As has been said already, your code fails in this specific case because bash makes a variable (as if the command) local (has been issued) when declare is used. That is equivalent to ksh's typeset, as well as zsh's typeset, and its alternative forms declare, integer, local and readonly (but not export).
Also, you are trying to print via an indirect form echo "${!foo}". That will not print the value of $foo but the value of a variable (if it exists) which name is the value of $foo.
Using declare inside the function is possible if this form is used (for bash 4.2+):
declare -g "$1"="[ \033[00;32m$2 OK\033[0m ]"
The most basic way to make the assignment without using declare for older bash version (and in general for most shells) is the always worrisome eval (if the value of $1 or $2 has any chance of having been set by an attacker (or external user)):
eval "$1"='"[ \033[00;32m'"$2"' OK\033[0m ]"'
Of course, that will assign the string [ \033[00;32mbar OK\033[0m ] to $foo, which doesn't seem to be the intended goal.
This simple change should correctly assign the intended escaped characters to the variable:
eval "$1"=$'"[ \033[00;32m'"$2"$' OK\033[0m ]"'
Which will change to Green for bar OK and then reset the color setting.
To remove the risk of eval, we need to use something else.

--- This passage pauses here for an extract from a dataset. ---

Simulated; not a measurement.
{"series": "Ions by the loss of X from Ga(NH2)X, in the gas", "what_changes": "the ligand X", "about": "These values are gathered from the members' own records, and the series may have further members that aren't given here. A pair of members is compared in the methods that have both. The methods disagree on it if two put it in opposite orders, each by more than any stated margin, and it's otherwise too close to tell if one is within that margin. Signs are counted likewise. A percentage is null where the mean size is within the margin. Agreement between methods doesn't show that they're right.", "quantities": [{"quantity": "the threshold at 0 K of dissociative attachment, with the electron on what is lost, in eV", "methods_and_checks": ["A threshold is the least energy that an electron has to bring for the parts at rest, with no barrier or resonance calculated, and a negative one means that the step gives out energy. Single points in PySCF, in a triple-zeta basis with diffuse functions (quadruple zeta for CCSD(T)), on ωB97X-D3(BJ) structures, with a shared spin–orbit shift and, unless the value is vertical, zero-point energy. A member may never have been made. Thresholds of attachment aren't checked against measurements."], "members": [{"member": "e⁻ + GaH(NH2) → Ga(NH2) + H⁻ (X = H)", "ωB97M-V": 0.48, "PBE0-D3(BJ)": 0.72, "r²SCAN-D4": 0.76, "B2GP-PLYP-D3(BJ)": 0.74, "CCSD(T)": 0.55}, {"member": "e⁻ + GaMe(NH2) → Ga(NH2) + CH3⁻ (X = Me)", "ωB97M-V": 1.01, "PBE0-D3(BJ)": 1.22, "r²SCAN-D4": 1.24, "B2GP-PLYP-D3(BJ)": 1.13, "CCSD(T)": 1.02}, {"member": "e⁻ + GaF(NH2) → Ga(NH2) + F⁻ (X = F)", "ωB97M-V": 0.09, "PBE0-D3(BJ)": 0.25, "r²SCAN-D4": 0.4, "B2GP-PLYP-D3(BJ)": 0.16, "CCSD(T)": 0.15}, {"member": "e⁻ + GaCl(NH2) → Ga(NH2) + Cl⁻ (X = Cl)", "ωB97M-V": -1.2, "PBE0-D3(BJ)": -1.0, "r²SCAN-D4": -0.93, "B2GP-PLYP-D3(BJ)": -1.08, "CCSD(T)": -1.15}, {"member": "e⁻ + Ga(NH2)2 → Ga(NH2) + NH2⁻ (X = NH2, amido)", "ωB97M-V": 0.89, "PBE0-D3(BJ)": 1.1, "r²SCAN-D4": 1.14, "B2GP-PLYP-D3(BJ)": 0.99, "CCSD(T)": 0.9}], "agreement": {"margin": 0.05, "all methods": {"on_each_member's_sign": {"agree": 5, "disagree": 0}, "on_each_pair's_order": {"agree": 10, "disagree": 0}}, "PBE0-D3(BJ) against ωB97M-V": {"on_each_member's_sign": {"agree": 5, "disagree": 0}, "on_each_pair's_order": {"agree": 10, "disagree": 0}, "mean_difference": 0.204, "mean_absolute_difference_as_percent_of_the_mean_size": 27.8, "mean_absolute_difference_in_changes_between_members_as_percent_of_their_mean_size": 3.3}, "r²SCAN-D4 against ωB97M-V": {"on_each_member's_sign": {"agree": 5, "disagree": 0}, "on_each_pair's_order": {"agree": 10, "disagree": 0}, "mean_difference": 0.268, "mean_absolute_difference_as_percent_of_the_mean_size": 36.5, "mean_absolute_difference_in_changes_between_members_as_percent_of_their_mean_size": 3.6}, "B2GP-PLYP-D3(BJ) against ωB97M-V": {"on_each_member's_sign": {"agree": 5, "disagree": 0}, "on_each_pair's_order": {"agree": 10, "disagree": 0}, "mean_difference": 0.134, "mean_absolute_difference_as_percent_of_the_mean_size": 18.3, "mean_absolute_difference_in_changes_between_members_as_percent_of_their_mean_size": 7.7}, "CCSD(T) against ωB97M-V": {"on_each_member's_sign": {"agree": 5, "disagree": 0}, "on_each_pair's_order": {"agree": 10, "disagree": 0}, "mean_difference": 0.04, "mean_absolute_difference_as_percent_of_the_mean_size": 5.4, "mean_absolute_difference_in_changes_between_members_as_percent_of_their_mean_size": 3.3}}}, {"quantity": "the threshold at 0 K of dissociative ionisation, in eV", "methods_and_checks": ["A threshold is the least energy that an electron has to bring for the parts at rest, with no barrier or resonance calculated, and a negative one means that the step gives out energy. Single points in PySCF, in a triple-zeta basis with diffuse functions (quadruple zeta for CCSD(T)), on ωB97X-D3(BJ) structures, with a shared spin–orbit shift and, unless the value is vertical, zero-point energy. A member may never have been made. The check that follows covers only the members that are marked as within it. On 16 measured thresholds of dissociative ionisation (of halomethanes, three hydrides and three carbonyls), ωB97M-V is off by a mean of 0.25 eV (2.1%), which passes the limit of 3% that was set beforehand, as do its trends."], "members": [{"member": "e⁻ + GaH(NH2) → Ga(NH2)⁺ + H + 2 e⁻ (X = H)", "ωB97M-V": 9.74, "PBE0-D3(BJ)": 9.74, "r²SCAN-D4": 9.97, "B2GP-PLYP-D3(BJ)": 9.76, "CCSD(T)": 9.87}, {"member": "e⁻ + GaMe(NH2) → Ga(NH2)⁺ + CH3 + 2 e⁻ (X = Me)", "ωB97M-V": 9.56, "PBE0-D3(BJ)": 9.6, "r²SCAN-D4": 9.63, "B2GP-PLYP-D3(BJ)": 9.59, "CCSD(T)": 9.67}, {"member": "e⁻ + GaF(NH2) → Ga(NH2)⁺ + F + 2 e⁻ (X = F)", "ωB97M-V": 11.93, "PBE0-D3(BJ)": 11.92, "r²SCAN-D4": 12.21, "B2GP-PLYP-D3(BJ)": 12.03, "CCSD(T)": 12.09}, {"member": "e⁻ + GaCl(NH2) → Ga(NH2)⁺ + Cl + 2 e⁻ (X = Cl)", "ωB97M-V": 10.88, "PBE0-D3(BJ)": 10.96, "r²SCAN-D4": 11.17, "B2GP-PLYP-D3(BJ)": 10.94, "CCSD(T)": 10.97}, {"member": "e⁻ + Ga(NH2)2 → Ga(NH2)⁺ + NH2 + 2 e⁻ (X = NH2, amido)", "ωB97M-V": 10.06, "PBE0-D3(BJ)": 10.08, "r²SCAN-D4": 10.2, "B2GP-PLYP-D3(BJ)": 10.15, "CCSD(T)": 10.22}], "agreement": {"margin": 0.05, "all methods": {"on_each_member's_sign": {"agree": 5, "disagree": 0}, "on_each_pair's_order": {"agree": 10, "disagree": 0}}, "PBE0-D3(BJ) against ωB97M-V": {"on_each_member's_sign": {"agree": 5, "disagree": 0}, "on_each_pair's_order": {"agree": 10, "disagree": 0}, "mean_difference": 0.026, "mean_absolute_difference_as_percent_of_the_mean_size": 0.3, "mean_absolute_difference_in_changes_between_members_as_percent_of_their_mean_size": 3.7}, "r²SCAN-D4 against ωB97M-V": {"on_each_member's_sign": {"agree": 5, "disagree": 0}, "on_each_pair's_order": {"agree": 10, "disagree": 0}, "mean_difference": 0.202, "mean_absolute_difference_as_percent_of_the_mean_size": 1.9, "mean_absolute_difference_in_changes_between_members_as_percent_of_their_mean_size": 9.9}, "B2GP-PLYP-D3(BJ) against ωB97M-V": {"on_each_member's_sign": {"agree": 5, "disagree": 0}, "on_each_pair's_order": {"agree": 10, "disagree": 0}, "mean_difference": 0.06, "mean_absolute_difference_as_percent_of_the_mean_size": 0.6, "mean_absolute_difference_in_changes_between_members_as_percent_of_their_mean_size": 3.7}, "CCSD(T) against ωB97M-V": {"on_each_member's_sign": {"agree": 5, "disagree": 0}, "on_each_pair's_order": {"agree": 10, "disagree": 0}, "mean_difference": 0.13, "mean_absolute_difference_as_percent_of_the_mean_size": 1.2, "mean_absolute_difference_in_changes_between_members_as_percent_of_their_mean_size": 3.2}}}]}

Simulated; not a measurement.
{"formula": "KCaNpBr6", "space_group": "P-31c", "property": "effective masses", "method": {"name": "r²SCAN+rVV10 without spin–orbit coupling or phonons, as the bare bands' conductivity masses, averaged over each edge's carriers at 300 K", "program": "The DFT code and BoltzTraP2 26.3.1"}, "notes": ["A carrier's mass is the harmonic mean over directions.", "The distance to the next band is the least at one k-point, among the states within 0.1 eV of the edge.", "The masses are averaged over magnetic domains.", "The moments are held in their order, which a real crystal may have lost at 300 K. Another order, even of nearly the same energy, can halve or double a heavy mass.", "Values are capped at 50 mₑ. A heavier mass is only rough, and the interpolation's noise can make it far too light.", "In reality an actinide's 5f bands are much changed by spin–orbit coupling and by correlation, which are left out, so the figures for any edge that is made of them are only a rough guide.", "The remaining notes are on the crystal's structure and ground state.", "A partly filled 5f shell has several states in r²SCAN, and a calculation can end in one that is up to 0.1 eV per atom above the lowest, with another gap and another ranking of the magnetic orders.", "The ground state's moments on neptunium are the spins alone, without the orbital moments that spin–orbit coupling brings. The real moments on neptunium, and their order, may be quite different, or they may vanish.", "r²SCAN puts the filled 5f levels of neptunium too high and the empty ones too low, so the real gap may be much wider than r²SCAN's, as it was by 1.5 to 2 eV in our tests of three dioxides.", "r²SCAN+rVV10 can choose the wrong magnetic order, or give one to a crystal that really has none."], "caution": "Some of these results are doubtful; see the notes after them.", "values": {"electron_mass_mₑ": "over 50", "electron_masses_by_direction_mₑ": {"in the ab plane": "over 50", "along c": "over 50"}, "electron_density_of_states_mass_mₑ": 24, "effective_density_of_conduction_states_at_300_K_per_cm3": 2.9e+21, "distance_to_the_next_conduction_band_of_its_spin_eV": 0.0, "hole_mass_mₑ": "over 50", "hole_masses_by_direction_mₑ": {"in the ab plane": "over 50", "along c": "over 50"}, "hole_density_of_states_mass_mₑ": 15, "effective_density_of_valence_states_at_300_K_per_cm3": 1.5e+21, "distance_to_the_next_valence_band_of_its_spin_eV": 0.0}, "structure": {"cell": {"a": 7.481, "c": 13.536}, "sites": [["K", "2b", 0, 0, 0], ["Ca", "2c", "1/3", "2/3", 0.25], ["Np", "2d", "2/3", "1/3", 0.25], ["Br", "12i", -0.0017, 0.3643, 0.6292]], "relaxed_in": "r²SCAN+rVV10", "starting_structure": "a calculated one from the Alexandria database"}, "ground_state": {"method": "r²SCAN+rVV10", "program": "dft", "energy_above_hull_meV_per_atom": 45, "magnetic_order": "antiferromagnetic"}, "notes_on_the_results": {"notes": ["Electrons: 1400 mₑ in the ab plane and 2800 along c, with a harmonic mean of 1700. Their density-of-states mass, with all bands and valleys, is 23.6 mₑ. Two bands of one spin meet at the edge, to within 5 meV.", "Holes: 58 mₑ in the ab plane and 480 along c, with a harmonic mean of 82. Their density-of-states mass, with all bands and valleys, is 15.3 mₑ. At the edge's own wavevector, the next band of its spin lies 0.01 eV lower. Among the states within 0.1 eV of the edge, that vertical distance falls to zero.", "The gap of these bands, 1.95 eV, is well under HSE06's, 3.85, so their edges may be other states than the real ones, or have other shapes.", "The magnetic cell is twice as large as the crystal's primitive cell. That folds the bands, so the next band can be the same one, brought from another wavevector.", "The interpolation failed our checks on a uniform k-mesh of 54 points, so these masses are from one of 128, with any finer points near the band edges.", "The remaining notes are on the crystal's structure and ground state.", "In its magnetic order, a distortion strains the crystal by up to 0.6% and shifts atoms by up to 0.03 Å, which is averaged out in the structure that is given."], "on_the_method": {"known_error": "We have no test on magnets or on bands as narrow as its electrons' and holes', whose masses depend strongly on the functional, and whose real carriers often hop as small polarons."}}, "run_times": {"this_property": ["r²SCAN+rVV10 single point with band energies, 13 runs (36 atoms, 45 k-points, spin-polarised): from 12 min to 30 min (both of those: bands at 160 k-points) on 16 vCPUs, summing to 4.6 h.", "BoltzTraP2, band interpolation and Boltzmann transport, 2 runs (36 atoms, 28 bands): 3 s (46 irreducible k-points) and 4 s (20 irreducible k-points) on 4 vCPUs.", "Together these used 73 vCPU-hours."]}}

For ksh 93+ and bash 4.3+ we may use namerefs (bash form used):
declare -n ref=$1
ref=$'"[ \033[00;32m'"$2"$' OK\033[0m ]"'
Or bash printf's -v option:
printf -v "$1" '"[ \033[00;32m%s OK\033[0m ]"' "$2"
In which case the interpretation of the escape codes (\033) is done by printf.
Once the variable contains the required value, is better to use printf to print it instead of echo, and no indirection is needed:
#!/bin/bash
format_msg() {
printf -v "$1" '"[ \033[00;32m%s OK\033[0m ]"' "$2"
}
format_msg "foo" "bar"
printf 'var foo=%s\n' "${foo}"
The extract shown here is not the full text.